▶ _Task description_: In the passage on how God possesses and moves the soul, find the sentence that begins "Now since this heaven is an unmingled Radiance" and please list the four things it says are not present there.

##### Supplied passage

THE ADORNMENT OF THE SPIRITUAL MARRIAGE (cont)

 

by Blessed John of Rusybroeck

 

THE SECOND BOOK

49. Showing how God possesses and moves the Soul both in a Natural and a Supernatural way


Now mark well: I will show you an image of this. God has created the highest heaven, a pure and simple Radiance, which enrings and encloses all the heavens and all bodily and material things that God has ever created; for it is an outward dwelling-place and a kingdom of God and His saints, full of glory and eternal joy. Now since this heaven is an unmingled Radiance, there is here neither time, nor space, nor movement, nor any change; for it is immovable and unchangeable above all things. The sphere which is nearest to this glowing heaven is called the First Movement. For here all movement arises from the highest heaven, by the Power of God. From this movement the firmament and all planets derive their courses. And, through it, all creatures live and grow, each according to its kind[54]. Now understand this well: so likewise the essence of the soul is a ghostly kingdom of God, full of Divine radiance transcending all our powers, except they be in that simplified state of which I will not speak now. Behold, in regard to the essence of the soul, wherein God reigns, the unity of our spirit is like to the First Movement; for, in this unity, the spirit is moved from above by the power of God, both naturally and supernaturally. For we have nothing of our own, neither in nature, nor above nature. And this stirring of God, when it is supernatural, is the first and principle cause of all virtues. And through this stirring of God, there are given to some men the seven gifts of the Holy Ghost, like to the seven planets, which illuminate and make fruitful the whole life of man. This is the way in which God possesses the essential unity of our spirit as His kingdom; and in which He works and flows forth with His gifts into our potential unity and into all our powers.

##########
##### Recorded information

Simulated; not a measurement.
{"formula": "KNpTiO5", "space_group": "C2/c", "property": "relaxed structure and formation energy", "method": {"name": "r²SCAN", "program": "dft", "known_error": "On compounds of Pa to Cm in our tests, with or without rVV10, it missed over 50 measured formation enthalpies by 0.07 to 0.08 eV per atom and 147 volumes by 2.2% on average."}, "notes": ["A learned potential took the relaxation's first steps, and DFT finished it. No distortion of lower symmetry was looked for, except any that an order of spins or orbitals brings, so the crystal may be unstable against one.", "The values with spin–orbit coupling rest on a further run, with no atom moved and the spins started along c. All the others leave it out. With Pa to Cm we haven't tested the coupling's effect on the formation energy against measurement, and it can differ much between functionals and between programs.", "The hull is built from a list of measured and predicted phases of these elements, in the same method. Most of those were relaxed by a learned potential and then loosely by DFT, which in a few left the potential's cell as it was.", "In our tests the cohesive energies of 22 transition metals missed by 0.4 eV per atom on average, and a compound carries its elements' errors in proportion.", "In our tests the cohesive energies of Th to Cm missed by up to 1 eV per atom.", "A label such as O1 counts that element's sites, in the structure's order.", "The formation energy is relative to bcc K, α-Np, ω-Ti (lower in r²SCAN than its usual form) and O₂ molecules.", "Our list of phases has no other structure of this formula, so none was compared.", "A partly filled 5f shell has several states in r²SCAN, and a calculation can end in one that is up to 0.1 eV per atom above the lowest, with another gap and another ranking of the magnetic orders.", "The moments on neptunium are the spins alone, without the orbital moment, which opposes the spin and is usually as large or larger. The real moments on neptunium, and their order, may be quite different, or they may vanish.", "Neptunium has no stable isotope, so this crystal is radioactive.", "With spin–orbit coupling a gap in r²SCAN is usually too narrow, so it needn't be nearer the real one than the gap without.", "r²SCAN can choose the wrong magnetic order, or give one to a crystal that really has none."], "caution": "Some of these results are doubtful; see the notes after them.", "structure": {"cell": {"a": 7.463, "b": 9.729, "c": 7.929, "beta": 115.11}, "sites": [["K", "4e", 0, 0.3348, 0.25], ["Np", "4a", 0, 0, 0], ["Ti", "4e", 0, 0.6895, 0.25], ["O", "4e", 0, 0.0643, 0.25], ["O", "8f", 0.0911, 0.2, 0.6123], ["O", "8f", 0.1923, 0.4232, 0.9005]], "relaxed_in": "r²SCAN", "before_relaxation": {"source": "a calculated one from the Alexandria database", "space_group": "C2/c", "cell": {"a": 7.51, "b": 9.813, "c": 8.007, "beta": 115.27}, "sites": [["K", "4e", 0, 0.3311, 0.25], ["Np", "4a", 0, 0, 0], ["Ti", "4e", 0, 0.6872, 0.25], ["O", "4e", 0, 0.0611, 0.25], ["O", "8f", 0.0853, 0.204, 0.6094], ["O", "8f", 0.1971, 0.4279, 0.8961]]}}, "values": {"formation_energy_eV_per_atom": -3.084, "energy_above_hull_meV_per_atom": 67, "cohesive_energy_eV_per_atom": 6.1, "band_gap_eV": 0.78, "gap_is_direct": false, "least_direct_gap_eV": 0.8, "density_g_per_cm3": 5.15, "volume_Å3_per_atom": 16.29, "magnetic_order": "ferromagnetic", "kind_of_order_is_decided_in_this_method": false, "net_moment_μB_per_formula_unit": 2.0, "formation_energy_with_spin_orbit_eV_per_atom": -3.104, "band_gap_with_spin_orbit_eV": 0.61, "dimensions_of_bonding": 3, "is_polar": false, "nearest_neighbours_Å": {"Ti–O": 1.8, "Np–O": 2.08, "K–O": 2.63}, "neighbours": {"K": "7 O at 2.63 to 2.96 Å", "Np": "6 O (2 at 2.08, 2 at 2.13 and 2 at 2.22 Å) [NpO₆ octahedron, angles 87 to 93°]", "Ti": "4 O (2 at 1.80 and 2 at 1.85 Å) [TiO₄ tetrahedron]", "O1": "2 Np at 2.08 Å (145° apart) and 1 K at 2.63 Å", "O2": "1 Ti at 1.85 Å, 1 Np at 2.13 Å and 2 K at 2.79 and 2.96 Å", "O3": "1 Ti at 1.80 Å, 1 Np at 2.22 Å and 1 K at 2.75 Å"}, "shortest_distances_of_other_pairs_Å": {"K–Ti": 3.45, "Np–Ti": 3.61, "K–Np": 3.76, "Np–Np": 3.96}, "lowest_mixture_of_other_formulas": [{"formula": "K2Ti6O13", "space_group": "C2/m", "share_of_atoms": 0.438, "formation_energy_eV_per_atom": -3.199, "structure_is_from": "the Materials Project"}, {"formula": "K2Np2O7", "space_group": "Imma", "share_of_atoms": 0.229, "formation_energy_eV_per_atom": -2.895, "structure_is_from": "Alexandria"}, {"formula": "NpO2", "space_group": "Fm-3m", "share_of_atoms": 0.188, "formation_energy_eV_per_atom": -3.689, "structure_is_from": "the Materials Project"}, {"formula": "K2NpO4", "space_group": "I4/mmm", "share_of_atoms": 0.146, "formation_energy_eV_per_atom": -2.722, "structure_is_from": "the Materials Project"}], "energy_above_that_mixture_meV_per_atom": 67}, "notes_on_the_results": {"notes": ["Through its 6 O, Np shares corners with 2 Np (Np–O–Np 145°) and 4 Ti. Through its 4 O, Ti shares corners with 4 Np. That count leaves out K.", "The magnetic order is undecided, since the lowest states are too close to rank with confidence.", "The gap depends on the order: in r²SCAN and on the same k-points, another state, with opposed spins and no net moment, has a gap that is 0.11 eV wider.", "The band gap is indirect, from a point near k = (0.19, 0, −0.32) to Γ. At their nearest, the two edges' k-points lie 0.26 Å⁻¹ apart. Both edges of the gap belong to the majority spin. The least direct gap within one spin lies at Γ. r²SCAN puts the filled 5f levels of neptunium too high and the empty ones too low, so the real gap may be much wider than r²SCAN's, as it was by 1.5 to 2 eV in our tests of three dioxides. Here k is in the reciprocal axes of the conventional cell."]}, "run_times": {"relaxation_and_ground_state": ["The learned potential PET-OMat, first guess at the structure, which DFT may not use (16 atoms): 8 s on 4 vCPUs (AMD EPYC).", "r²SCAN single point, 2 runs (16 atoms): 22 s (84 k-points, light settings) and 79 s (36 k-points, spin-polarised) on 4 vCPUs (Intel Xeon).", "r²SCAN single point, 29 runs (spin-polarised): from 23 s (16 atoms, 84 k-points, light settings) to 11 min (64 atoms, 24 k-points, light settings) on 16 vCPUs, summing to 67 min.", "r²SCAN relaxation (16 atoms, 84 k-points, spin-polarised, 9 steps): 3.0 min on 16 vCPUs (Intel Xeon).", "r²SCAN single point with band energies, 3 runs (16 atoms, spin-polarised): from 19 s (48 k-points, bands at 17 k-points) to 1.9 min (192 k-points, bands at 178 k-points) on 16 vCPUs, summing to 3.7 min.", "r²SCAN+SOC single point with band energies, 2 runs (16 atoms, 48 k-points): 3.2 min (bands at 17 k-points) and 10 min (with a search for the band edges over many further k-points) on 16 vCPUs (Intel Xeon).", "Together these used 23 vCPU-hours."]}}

##########
##### Recorded information

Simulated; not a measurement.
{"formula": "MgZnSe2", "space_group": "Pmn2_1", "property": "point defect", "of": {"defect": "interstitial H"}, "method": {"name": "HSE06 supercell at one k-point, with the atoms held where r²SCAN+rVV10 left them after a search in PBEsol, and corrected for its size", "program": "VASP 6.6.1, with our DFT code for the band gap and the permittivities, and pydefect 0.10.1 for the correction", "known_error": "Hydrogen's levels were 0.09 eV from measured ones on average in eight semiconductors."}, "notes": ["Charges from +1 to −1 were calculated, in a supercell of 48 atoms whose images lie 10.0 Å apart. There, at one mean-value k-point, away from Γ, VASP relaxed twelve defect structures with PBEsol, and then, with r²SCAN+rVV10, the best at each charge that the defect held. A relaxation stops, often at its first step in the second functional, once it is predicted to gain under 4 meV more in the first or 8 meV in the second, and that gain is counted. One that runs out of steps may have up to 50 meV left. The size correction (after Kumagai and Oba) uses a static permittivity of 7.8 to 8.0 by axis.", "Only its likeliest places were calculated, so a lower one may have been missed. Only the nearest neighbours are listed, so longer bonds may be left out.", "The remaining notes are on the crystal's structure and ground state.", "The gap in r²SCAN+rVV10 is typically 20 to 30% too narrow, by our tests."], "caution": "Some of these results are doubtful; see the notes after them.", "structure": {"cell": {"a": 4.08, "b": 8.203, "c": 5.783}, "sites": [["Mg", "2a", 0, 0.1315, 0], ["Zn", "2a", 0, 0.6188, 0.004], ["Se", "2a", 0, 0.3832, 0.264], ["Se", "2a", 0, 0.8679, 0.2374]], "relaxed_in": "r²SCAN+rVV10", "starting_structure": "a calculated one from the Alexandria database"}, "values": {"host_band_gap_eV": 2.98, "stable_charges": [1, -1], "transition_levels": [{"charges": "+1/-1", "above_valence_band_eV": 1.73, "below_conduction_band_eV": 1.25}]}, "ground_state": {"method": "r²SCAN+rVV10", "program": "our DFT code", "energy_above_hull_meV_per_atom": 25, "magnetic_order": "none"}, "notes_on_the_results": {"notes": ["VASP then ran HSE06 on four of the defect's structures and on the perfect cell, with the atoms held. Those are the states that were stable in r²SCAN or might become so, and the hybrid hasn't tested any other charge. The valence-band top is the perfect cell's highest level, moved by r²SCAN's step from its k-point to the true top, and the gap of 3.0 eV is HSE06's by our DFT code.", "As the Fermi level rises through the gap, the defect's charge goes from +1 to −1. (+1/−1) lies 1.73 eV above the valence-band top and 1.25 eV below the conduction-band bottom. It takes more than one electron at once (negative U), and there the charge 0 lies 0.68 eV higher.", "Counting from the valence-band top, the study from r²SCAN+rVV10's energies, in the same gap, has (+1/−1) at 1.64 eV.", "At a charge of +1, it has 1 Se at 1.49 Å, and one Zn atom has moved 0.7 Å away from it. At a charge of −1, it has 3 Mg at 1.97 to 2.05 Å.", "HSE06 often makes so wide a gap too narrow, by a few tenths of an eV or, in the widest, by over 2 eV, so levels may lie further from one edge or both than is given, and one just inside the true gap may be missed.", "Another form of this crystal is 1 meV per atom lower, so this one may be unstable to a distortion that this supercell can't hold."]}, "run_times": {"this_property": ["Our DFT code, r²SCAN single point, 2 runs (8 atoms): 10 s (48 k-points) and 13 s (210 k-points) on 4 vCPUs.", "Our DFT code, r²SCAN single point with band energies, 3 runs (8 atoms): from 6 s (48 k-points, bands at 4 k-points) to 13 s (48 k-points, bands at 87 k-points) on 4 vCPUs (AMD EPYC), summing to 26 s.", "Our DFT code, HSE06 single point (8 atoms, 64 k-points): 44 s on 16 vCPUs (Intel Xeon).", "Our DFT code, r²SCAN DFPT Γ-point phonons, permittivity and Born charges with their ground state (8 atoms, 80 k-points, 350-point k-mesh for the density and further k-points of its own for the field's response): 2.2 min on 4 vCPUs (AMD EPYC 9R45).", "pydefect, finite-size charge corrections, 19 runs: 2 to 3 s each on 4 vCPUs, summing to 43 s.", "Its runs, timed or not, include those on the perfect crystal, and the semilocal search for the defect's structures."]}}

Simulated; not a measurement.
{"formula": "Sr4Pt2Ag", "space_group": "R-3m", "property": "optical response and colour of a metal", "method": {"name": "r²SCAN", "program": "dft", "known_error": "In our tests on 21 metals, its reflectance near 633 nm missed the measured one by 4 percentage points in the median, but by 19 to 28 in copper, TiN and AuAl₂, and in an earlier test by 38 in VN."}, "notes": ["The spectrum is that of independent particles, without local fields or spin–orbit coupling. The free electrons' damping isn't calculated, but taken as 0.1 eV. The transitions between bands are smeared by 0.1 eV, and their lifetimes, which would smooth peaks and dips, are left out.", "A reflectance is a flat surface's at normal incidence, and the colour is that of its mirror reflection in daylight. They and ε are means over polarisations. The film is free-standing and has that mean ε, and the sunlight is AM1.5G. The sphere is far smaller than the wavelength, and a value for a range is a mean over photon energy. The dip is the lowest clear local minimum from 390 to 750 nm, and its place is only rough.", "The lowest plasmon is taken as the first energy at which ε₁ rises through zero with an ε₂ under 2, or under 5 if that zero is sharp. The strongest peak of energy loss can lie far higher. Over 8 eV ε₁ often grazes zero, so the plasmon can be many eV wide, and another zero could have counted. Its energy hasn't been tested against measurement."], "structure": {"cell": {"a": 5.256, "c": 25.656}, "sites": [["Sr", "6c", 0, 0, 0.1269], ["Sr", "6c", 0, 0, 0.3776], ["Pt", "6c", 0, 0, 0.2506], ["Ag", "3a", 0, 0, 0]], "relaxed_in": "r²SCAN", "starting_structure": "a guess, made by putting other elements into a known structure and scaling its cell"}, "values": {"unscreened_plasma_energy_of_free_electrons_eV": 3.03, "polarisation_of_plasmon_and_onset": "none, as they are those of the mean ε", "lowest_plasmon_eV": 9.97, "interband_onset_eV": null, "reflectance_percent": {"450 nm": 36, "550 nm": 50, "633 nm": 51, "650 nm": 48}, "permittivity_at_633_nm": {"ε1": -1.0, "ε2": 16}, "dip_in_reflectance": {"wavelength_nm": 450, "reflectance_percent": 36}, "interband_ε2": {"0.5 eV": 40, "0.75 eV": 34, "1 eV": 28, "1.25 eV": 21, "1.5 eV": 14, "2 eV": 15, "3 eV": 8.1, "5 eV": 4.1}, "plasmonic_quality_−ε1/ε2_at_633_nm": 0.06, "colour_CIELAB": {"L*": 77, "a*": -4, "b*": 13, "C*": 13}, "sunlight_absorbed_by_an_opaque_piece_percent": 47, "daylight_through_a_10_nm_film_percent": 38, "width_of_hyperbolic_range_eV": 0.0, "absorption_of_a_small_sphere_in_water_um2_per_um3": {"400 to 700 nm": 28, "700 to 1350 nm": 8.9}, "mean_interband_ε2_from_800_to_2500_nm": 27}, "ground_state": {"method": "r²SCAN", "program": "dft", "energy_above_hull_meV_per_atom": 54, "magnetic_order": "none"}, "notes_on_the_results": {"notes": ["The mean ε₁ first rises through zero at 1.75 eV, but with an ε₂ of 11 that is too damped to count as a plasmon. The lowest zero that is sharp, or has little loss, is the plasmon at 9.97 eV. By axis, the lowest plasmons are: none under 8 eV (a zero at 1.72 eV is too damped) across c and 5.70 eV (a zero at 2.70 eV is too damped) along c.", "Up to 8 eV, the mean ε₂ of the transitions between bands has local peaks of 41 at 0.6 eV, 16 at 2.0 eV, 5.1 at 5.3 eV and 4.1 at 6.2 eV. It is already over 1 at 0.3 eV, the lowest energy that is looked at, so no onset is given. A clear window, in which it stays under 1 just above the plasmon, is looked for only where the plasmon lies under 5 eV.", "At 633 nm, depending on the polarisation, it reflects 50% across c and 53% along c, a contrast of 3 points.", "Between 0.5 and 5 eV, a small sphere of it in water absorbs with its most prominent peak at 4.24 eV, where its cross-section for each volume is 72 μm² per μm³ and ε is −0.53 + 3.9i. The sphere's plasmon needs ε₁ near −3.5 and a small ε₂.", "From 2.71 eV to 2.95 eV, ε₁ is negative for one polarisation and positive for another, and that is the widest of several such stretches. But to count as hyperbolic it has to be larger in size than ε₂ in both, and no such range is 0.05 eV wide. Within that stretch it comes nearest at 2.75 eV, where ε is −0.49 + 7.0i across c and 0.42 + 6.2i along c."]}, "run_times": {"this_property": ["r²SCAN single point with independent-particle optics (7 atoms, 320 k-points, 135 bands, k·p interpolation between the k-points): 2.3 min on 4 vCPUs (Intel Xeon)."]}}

##########
##### Recorded information

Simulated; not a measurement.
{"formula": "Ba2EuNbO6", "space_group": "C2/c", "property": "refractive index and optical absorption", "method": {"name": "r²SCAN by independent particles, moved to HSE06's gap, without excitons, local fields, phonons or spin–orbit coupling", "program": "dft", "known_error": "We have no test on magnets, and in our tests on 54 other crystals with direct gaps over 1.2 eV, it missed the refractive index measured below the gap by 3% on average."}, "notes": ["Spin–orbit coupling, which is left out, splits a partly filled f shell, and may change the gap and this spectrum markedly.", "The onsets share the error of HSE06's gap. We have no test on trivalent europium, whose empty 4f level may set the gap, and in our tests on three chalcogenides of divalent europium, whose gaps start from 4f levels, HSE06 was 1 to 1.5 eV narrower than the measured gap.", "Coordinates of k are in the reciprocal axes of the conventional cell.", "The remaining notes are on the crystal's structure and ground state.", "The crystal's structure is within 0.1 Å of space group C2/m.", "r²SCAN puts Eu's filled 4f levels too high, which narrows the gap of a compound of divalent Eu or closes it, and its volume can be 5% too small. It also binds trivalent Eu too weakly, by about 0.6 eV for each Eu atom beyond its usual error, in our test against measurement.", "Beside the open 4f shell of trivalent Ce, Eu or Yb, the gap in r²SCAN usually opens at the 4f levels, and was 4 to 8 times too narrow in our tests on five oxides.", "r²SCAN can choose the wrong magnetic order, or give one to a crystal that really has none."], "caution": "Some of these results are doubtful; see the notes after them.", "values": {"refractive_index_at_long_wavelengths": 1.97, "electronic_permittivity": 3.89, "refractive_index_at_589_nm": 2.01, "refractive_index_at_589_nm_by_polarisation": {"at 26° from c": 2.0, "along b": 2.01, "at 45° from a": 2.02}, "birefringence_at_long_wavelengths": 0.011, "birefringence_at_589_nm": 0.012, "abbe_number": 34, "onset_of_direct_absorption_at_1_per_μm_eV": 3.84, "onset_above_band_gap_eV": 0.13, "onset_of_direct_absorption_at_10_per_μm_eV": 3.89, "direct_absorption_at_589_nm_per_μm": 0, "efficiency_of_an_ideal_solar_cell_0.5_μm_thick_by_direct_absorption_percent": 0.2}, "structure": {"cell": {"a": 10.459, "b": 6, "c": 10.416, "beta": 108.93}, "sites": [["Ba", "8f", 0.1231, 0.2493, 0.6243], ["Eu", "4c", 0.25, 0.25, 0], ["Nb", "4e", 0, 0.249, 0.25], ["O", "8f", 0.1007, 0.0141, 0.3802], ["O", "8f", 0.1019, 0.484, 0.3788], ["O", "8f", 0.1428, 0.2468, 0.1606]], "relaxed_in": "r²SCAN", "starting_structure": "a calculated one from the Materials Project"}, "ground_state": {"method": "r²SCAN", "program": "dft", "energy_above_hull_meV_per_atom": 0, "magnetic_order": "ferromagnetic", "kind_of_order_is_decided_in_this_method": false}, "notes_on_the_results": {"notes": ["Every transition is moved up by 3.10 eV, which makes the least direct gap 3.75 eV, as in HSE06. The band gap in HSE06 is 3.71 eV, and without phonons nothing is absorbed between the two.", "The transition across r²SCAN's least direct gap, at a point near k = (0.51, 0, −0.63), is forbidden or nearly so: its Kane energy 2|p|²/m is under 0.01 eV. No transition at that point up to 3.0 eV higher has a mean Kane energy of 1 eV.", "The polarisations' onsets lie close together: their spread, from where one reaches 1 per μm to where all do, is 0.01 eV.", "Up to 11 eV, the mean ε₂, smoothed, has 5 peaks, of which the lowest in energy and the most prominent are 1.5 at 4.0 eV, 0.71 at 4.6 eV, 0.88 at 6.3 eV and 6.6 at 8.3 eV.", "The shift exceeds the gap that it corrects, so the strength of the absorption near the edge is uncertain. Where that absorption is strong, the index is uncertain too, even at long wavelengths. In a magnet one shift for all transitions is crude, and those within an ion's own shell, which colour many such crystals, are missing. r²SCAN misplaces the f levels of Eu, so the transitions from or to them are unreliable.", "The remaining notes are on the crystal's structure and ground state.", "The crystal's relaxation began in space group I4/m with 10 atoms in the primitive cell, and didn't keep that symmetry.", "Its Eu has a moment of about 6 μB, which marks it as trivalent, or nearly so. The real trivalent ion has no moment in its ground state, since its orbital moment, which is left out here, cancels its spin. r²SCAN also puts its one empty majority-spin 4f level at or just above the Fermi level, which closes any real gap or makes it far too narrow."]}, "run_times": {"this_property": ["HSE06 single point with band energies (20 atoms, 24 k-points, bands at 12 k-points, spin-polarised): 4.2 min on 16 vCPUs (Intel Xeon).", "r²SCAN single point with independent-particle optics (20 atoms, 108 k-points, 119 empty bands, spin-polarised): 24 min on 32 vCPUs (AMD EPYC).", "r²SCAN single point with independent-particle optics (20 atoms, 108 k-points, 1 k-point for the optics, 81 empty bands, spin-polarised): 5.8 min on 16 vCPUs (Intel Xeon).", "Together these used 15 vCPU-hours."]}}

##########

▶ _Exercise solution_:
- time
- space
- movement
- any change